We will exit an era where housing prices always rise, because both taxes and insurance will become unaffordable. I see a combination of publicly managed apartments (like Germany or Austria) with a much smaller private market for houses. The end-game is housing managed like infrastructure, with most of it publicly managed but a few privately managed/owned houses for unique or highly desirable spaces.

There is also a crisis in affordability of apartments, with a report [0] showing a collapse in lower-cost apartments that is partially driving homelessness. It is especially hard for fixed-income folks.

> arrest the homeless

Most homeless are working homeless. They crash with friends and family, or they live in their cars/trailers. Others are pushed to the periphery or out of their job market entirely; San Fransisco's struggle for service workers is a reflection of this trend, but it's hardly unique to the Bay Area. We need workers for just about everything, and those workers need a place to stay.

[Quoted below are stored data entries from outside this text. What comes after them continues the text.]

Within ML-r²SCAN+rVV10, K2NaCr12Si3S24 (R3) is found to have an αV/3 at 300 K of 11 ×10⁻⁶ K⁻¹.

rhombohedral Pb₂Mn₃O₈ (#166) was studied in ML-DFT-r2SCAN, where its αV/3 at 300 K equals 7 ×10⁻⁶ K⁻¹.

tetragonal Ti₆InGa₂ (#136) was studied in ML-DFT-r2SCAN, where its αV/3 at 300 K equals 10 ×10⁻⁶ K⁻¹.

Within ML-DFT-r2SCAN, tetragonal Sr₁₃Tl₃Sn₉Bi₂Au₆ (#99) is found to have an αV/3 at 300 K of 17 ×10⁻⁶ K⁻¹.

Within ML-DFT-r2SCAN, tetragonal Hf₃ZnCN₆ (#122) is found to have an αV/3 at 300 K of 4 ×10⁻⁶ K⁻¹.

trigonal Ca₄Ta₂O₉ (#165) was studied in ML-r²SCAN, quasi-harmonic to first order, where its average linear CTE at 300 K (r2SCAN) equals 8 ×10⁻⁶ K⁻¹.

monoclinic Ba₆Pd₂As (#12) was studied in ML-DFT-r2SCAN, where its αV/3 at 300 K equals 17 ×10⁻⁶ K⁻¹.

SnTe5 (P2/m) was studied in ML-DFT-r2SCAN, where its αV/3 at 300 K equals 19 ×10⁻⁶ K⁻¹.

monoclinic BSbO₄ (#14) was studied in ML-r²SCAN, quasi-harmonic to first order, where its average linear CTE at 300 K (r2SCAN) equals 4 ×10⁻⁶ K⁻¹.

CaSi2S5 (Cmce) was studied in ML-r²SCAN+rVV10, where its αV/3 at 300 K equals 15 ×10⁻⁶ K⁻¹.

orthorhombic Ta₃SiC (#63) was studied in ML-DFT-r2SCAN, where its αV/3 at 300 K equals 6 ×10⁻⁶ K⁻¹.

Within ML-DFT-r2SCAN, tetragonal SrPd₂Zr₂ (#139) is found to have an αV/3 at 300 K of 10 ×10⁻⁶ K⁻¹.

orthorhombic GdTiO₃ (#62) was studied in ML-r²SCAN+U, where its αV/3 at 300 K equals 8 ×10⁻⁶ K⁻¹.

Rb2Mg7SnTe11 (C2/m) was studied in ML-DFT-r2SCAN, where its αV/3 at 300 K equals 19 ×10⁻⁶ K⁻¹.

rhombohedral Ca₂Sn₇O₁₆ (#148) was studied in ML-r²SCAN, quasi-harmonic to first order, where its average linear CTE at 300 K (r2SCAN) equals 6 ×10⁻⁶ K⁻¹.

PbLaBi3Si3O13 (P63) was studied in ML-r²SCAN, quasi-harmonic to first order, where its average linear CTE at 300 K (r2SCAN) equals 8 ×10⁻⁶ K⁻¹.

Within ML-DFT-r2SCAN, tetragonal PtAuAl₂ (#99) is found to have an αV/3 at 300 K of 12 ×10⁻⁶ K⁻¹.

triclinic Mn₅La₅CuNi₄O₂₀ (#1) was studied in ML-r²SCAN, quasi-harmonic to first order, where its average linear CTE at 300 K (r2SCAN) equals 10 ×10⁻⁶ K⁻¹.

Within ML-r²SCAN, quasi-harmonic to first order, orthorhombic TcSc₂Ge (#63) is found to have an average linear CTE at 300 K (r2SCAN) of 10 ×10⁻⁶ K⁻¹.

Within ML-r²SCAN+U, C7H12Li2O11S (P-1) is found to have an αV/3 at 300 K of 20 ×10⁻⁶ K⁻¹.

Within ML-DFT-r2SCAN, LiTiVO4 (Cmcm) is found to have an αV/3 at 300 K of 9 ×10⁻⁶ K⁻¹.

Within ML-r²SCAN, quasi-harmonic to first order, cubic YSb (yttrium antimonide) (#225) is found to have an average linear CTE at 300 K (r2SCAN) of 10 ×10⁻⁶ K⁻¹.

monoclinic MgIn₃Si₈ (#12) was studied in ML-DFT-r2SCAN, where its αV/3 at 300 K equals 8 ×10⁻⁶ K⁻¹.

monoclinic Ag₄Mo₂Pd₂W₄C₃ (#12) was studied in ML-DFT-r2SCAN, where its αV/3 at 300 K equals 9 ×10⁻⁶ K⁻¹.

While this won't solve street-level homelessness, right now most homeless programs cannot move recovering people into permanent housing due to affordability and shortages. There are long waitlists right now for Housing and Urban Development subsidized housing because of the shortages. There are camp grounds or shelters, but those are only temporary. Having more stock available also means these homeless programs can provide much needed stability for recovering people and get them away from places/people that might cause them to relapse.

> Does the government eminent domain the houses

I see a collapse in house prices, and that might cause private equity to dump a bunch of housing stock into the market. To prevent a total collapse government would step in and be a buyer-of-last-resort, which will kickstart the publicly managed housing initiative. Another is insurance, where private insurers step away leaving governments to either rebuild after disaster or face a new homeless crisis. There's also banks holding a lot of mortgage paper that can go underwater forcing another intervention.

I see plenty of cases of market dysfunction that requires government to step in without explicitly eminent domain, which is why I see housing-as-infrastructure becoming the 21st century solution.